**PROBLEM TO WORK ON:**
Give every line of the listing back, exactly as written.

**GIVEN MATERIAL:**

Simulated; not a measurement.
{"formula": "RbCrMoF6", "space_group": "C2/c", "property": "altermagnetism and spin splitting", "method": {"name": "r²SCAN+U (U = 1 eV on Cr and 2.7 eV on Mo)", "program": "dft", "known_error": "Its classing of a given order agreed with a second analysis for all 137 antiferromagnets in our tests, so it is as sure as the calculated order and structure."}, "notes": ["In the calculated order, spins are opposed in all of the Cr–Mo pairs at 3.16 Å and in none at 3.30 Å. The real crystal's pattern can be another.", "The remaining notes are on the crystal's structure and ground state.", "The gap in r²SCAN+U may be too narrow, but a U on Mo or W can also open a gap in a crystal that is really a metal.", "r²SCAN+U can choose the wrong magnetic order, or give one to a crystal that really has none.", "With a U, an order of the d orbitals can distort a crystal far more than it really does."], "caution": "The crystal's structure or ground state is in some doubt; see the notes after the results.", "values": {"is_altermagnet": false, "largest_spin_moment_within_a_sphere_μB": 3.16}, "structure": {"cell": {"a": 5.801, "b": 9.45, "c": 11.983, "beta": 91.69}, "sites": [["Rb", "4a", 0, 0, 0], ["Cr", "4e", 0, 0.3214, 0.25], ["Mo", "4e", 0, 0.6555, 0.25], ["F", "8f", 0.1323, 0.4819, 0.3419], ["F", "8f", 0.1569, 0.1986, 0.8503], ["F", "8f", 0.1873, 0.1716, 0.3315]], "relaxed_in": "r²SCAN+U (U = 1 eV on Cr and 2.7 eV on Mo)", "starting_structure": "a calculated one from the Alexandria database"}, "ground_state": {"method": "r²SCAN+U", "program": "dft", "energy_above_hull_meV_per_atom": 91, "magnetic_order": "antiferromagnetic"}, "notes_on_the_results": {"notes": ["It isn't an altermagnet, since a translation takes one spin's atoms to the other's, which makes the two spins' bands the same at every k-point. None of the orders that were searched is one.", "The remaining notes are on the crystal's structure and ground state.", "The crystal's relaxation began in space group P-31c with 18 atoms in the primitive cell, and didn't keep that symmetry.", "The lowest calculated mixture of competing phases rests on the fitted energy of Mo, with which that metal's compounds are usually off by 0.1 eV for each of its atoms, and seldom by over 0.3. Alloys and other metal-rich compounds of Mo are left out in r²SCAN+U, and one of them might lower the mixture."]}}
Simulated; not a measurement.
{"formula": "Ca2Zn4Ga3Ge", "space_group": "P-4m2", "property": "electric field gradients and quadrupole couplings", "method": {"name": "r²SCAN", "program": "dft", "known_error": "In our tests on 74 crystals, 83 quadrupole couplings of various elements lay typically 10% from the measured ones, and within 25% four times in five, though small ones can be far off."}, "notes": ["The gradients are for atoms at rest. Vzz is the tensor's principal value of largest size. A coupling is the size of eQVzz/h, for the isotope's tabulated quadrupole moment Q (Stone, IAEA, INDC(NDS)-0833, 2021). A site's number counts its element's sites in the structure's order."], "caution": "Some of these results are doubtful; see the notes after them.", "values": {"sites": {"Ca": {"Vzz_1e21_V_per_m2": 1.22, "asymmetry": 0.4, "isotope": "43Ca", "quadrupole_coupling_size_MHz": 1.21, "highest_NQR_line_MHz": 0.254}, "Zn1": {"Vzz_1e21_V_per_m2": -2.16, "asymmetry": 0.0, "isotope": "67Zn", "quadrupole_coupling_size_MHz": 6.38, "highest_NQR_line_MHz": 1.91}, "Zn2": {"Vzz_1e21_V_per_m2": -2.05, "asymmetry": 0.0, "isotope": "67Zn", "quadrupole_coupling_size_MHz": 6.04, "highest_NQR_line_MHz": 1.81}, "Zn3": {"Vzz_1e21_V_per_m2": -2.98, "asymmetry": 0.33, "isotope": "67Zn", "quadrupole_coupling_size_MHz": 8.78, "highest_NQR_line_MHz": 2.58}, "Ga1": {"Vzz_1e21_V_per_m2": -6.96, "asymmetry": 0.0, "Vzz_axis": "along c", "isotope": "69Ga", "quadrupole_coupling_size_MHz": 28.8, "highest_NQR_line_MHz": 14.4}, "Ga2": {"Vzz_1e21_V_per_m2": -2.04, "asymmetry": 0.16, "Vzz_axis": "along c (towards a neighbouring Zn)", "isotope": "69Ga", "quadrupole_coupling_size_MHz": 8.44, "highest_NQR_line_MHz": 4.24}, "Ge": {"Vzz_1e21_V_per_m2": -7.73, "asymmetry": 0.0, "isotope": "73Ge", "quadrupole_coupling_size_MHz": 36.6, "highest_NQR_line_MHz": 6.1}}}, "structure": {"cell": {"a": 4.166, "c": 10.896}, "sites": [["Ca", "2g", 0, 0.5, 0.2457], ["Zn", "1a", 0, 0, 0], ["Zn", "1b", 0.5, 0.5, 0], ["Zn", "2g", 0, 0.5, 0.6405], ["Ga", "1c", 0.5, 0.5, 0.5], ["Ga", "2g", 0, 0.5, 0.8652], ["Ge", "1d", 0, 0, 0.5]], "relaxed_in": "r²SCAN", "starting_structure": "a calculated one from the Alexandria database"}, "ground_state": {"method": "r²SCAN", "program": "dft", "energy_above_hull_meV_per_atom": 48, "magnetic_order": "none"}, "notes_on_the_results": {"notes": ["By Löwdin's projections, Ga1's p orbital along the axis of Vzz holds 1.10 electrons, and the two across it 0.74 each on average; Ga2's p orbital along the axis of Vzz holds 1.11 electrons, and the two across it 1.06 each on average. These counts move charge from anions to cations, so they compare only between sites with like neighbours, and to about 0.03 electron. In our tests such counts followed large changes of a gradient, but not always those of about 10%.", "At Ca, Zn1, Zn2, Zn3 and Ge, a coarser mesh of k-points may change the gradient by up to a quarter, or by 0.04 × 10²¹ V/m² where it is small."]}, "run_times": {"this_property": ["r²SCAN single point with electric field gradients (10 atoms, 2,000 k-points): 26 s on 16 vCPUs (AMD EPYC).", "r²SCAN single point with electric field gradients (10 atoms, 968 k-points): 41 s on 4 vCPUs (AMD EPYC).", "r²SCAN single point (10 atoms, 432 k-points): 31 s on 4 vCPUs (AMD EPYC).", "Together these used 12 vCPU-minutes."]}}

**RESPONSE AREA:**
Simulated; not a measurement.
{"formula": "RbCrMoF6", "space_group": "C2/c", "property": "altermagnetism and spin splitting", "method": {"name": "r²SCAN+U (U = 1 eV on Cr and 2.7 eV on Mo)", "program": "dft", "known_error": "Its classing of a given order agreed with a second analysis for all 137 antiferromagnets in our tests, so it is as sure as the calculated order and structure."}, "notes": ["In the calculated order, spins are opposed in all of the Cr–Mo pairs at 3.16 Å and in none at 3.30 Å. The real crystal's pattern can be another.", "The remaining notes are on the crystal's structure and ground state.", "The gap in r²SCAN+U may be too narrow, but a U on Mo or W can also open a gap in a crystal that is really a metal.", "r²SCAN+U can choose the wrong magnetic order, or give one to a crystal that really has none.", "With a U, an order of the d orbitals can distort a crystal far more than it really does."], "caution": "The crystal's structure or ground state is in some doubt; see the notes after the results.", "values": {"is_altermagnet": false, "largest_spin_moment_within_a_sphere_μB": 3.16}, "structure": {"cell": {"a": 5.801, "b": 9.45, "c": 11.983, "beta": 91.69}, "sites": [["Rb", "4a", 0, 0, 0], ["Cr", "4e", 0, 0.3214, 0.25], ["Mo", "4e", 0, 0.6555, 0.25], ["F", "8f", 0.1323, 0.4819, 0.3419], ["F", "8f", 0.1569, 0.1986, 0.8503], ["F", "8f", 0.1873, 0.1716, 0.3315]], "relaxed_in": "r²SCAN+U (U = 1 eV on Cr and 2.7 eV on Mo)", "starting_structure": "a calculated one from the Alexandria database"}, "ground_state": {"method": "r²SCAN+U", "program": "dft", "energy_above_hull_meV_per_atom": 91, "magnetic_order": "antiferromagnetic"}, "notes_on_the_results": {"notes": ["It isn't an altermagnet, since a translation takes one spin's atoms to the other's, which makes the two spins' bands the same at every k-point. None of the orders that were searched is one.", "The remaining notes are on the crystal's structure and ground state.", "The crystal's relaxation began in space group P-31c with 18 atoms in the primitive cell, and didn't keep that symmetry.", "The lowest calculated mixture of competing phases rests on the fitted energy of Mo, with which that metal's compounds are usually off by 0.1 eV for each of its atoms, and seldom by over 0.3. Alloys and other metal-rich compounds of Mo are left out in r²SCAN+U, and one of them might lower the mixture."]}}
Simulated; not a measurement.
{"formula": "Ca2Zn4Ga3Ge", "space_group": "P-4m2", "property": "electric field gradients and quadrupole couplings", "method": {"name": "r²SCAN", "program": "dft", "known_error": "In our tests on 74 crystals, 83 quadrupole couplings of various elements lay typically 10% from the measured ones, and within 25% four times in five, though small ones can be far off."}, "notes": ["The gradients are for atoms at rest. Vzz is the tensor's principal value of largest size. A coupling is the size of eQVzz/h, for the isotope's tabulated quadrupole moment Q (Stone, IAEA, INDC(NDS)-0833, 2021). A site's number counts its element's sites in the structure's order."], "caution": "Some of these results are doubtful; see the notes after them.", "values": {"sites": {"Ca": {"Vzz_1e21_V_per_m2": 1.22, "asymmetry": 0.4, "isotope": "43Ca", "quadrupole_coupling_size_MHz": 1.21, "highest_NQR_line_MHz": 0.254}, "Zn1": {"Vzz_1e21_V_per_m2": -2.16, "asymmetry": 0.0, "isotope": "67Zn", "quadrupole_coupling_size_MHz": 6.38, "highest_NQR_line_MHz": 1.91}, "Zn2": {"Vzz_1e21_V_per_m2": -2.05, "asymmetry": 0.0, "isotope": "67Zn", "quadrupole_coupling_size_MHz": 6.04, "highest_NQR_line_MHz": 1.81}, "Zn3": {"Vzz_1e21_V_per_m2": -2.98, "asymmetry": 0.33, "isotope": "67Zn", "quadrupole_coupling_size_MHz": 8.78, "highest_NQR_line_MHz": 2.58}, "Ga1": {"Vzz_1e21_V_per_m2": -6.96, "asymmetry": 0.0, "Vzz_axis": "along c", "isotope": "69Ga", "quadrupole_coupling_size_MHz": 28.8, "highest_NQR_line_MHz": 14.4}, "Ga2": {"Vzz_1e21_V_per_m2": -2.04, "asymmetry": 0.16, "Vzz_axis": "along c (towards a neighbouring Zn)", "isotope": "69Ga", "quadrupole_coupling_size_MHz": 8.44, "highest_NQR_line_MHz": 4.24}, "Ge": {"Vzz_1e21_V_per_m2": -7.73, "asymmetry": 0.0, "isotope": "73Ge", "quadrupole_coupling_size_MHz": 36.6, "highest_NQR_line_MHz": 6.1}}}, "structure": {"cell": {"a": 4.166, "c": 10.896}, "sites": [["Ca", "2g", 0, 0.5, 0.2457], ["Zn", "1a", 0, 0, 0], ["Zn", "1b", 0.5, 0.5, 0], ["Zn", "2g", 0, 0.5, 0.6405], ["Ga", "1c", 0.5, 0.5, 0.5], ["Ga", "2g", 0, 0.5, 0.8652], ["Ge", "1d", 0, 0, 0.5]], "relaxed_in": "r²SCAN", "starting_structure": "a calculated one from the Alexandria database"}, "ground_state": {"method": "r²SCAN", "program": "dft", "energy_above_hull_meV_per_atom": 48, "magnetic_order": "none"}, "notes_on_the_results": {"notes": ["By Löwdin's projections, Ga1's p orbital along the axis of Vzz holds 1.10 electrons, and the two across it 0.74 each on average; Ga2's p orbital along the axis of Vzz holds 1.11 electrons, and the two across it 1.06 each on average. These counts move charge from anions to cations, so they compare only between sites with like neighbours, and to about 0.03 electron. In our tests such counts followed large changes of a gradient, but not always those of about 10%.", "At Ca, Zn1, Zn2, Zn3 and Ge, a coarser mesh of k-points may change the gradient by up to a quarter, or by 0.04 × 10²¹ V/m² where it is small."]}, "run_times": {"this_property": ["r²SCAN single point with electric field gradients (10 atoms, 2,000 k-points): 26 s on 16 vCPUs (AMD EPYC).", "r²SCAN single point with electric field gradients (10 atoms, 968 k-points): 41 s on 4 vCPUs (AMD EPYC).", "r²SCAN single point (10 atoms, 432 k-points): 31 s on 4 vCPUs (AMD EPYC).", "Together these used 12 vCPU-minutes."]}}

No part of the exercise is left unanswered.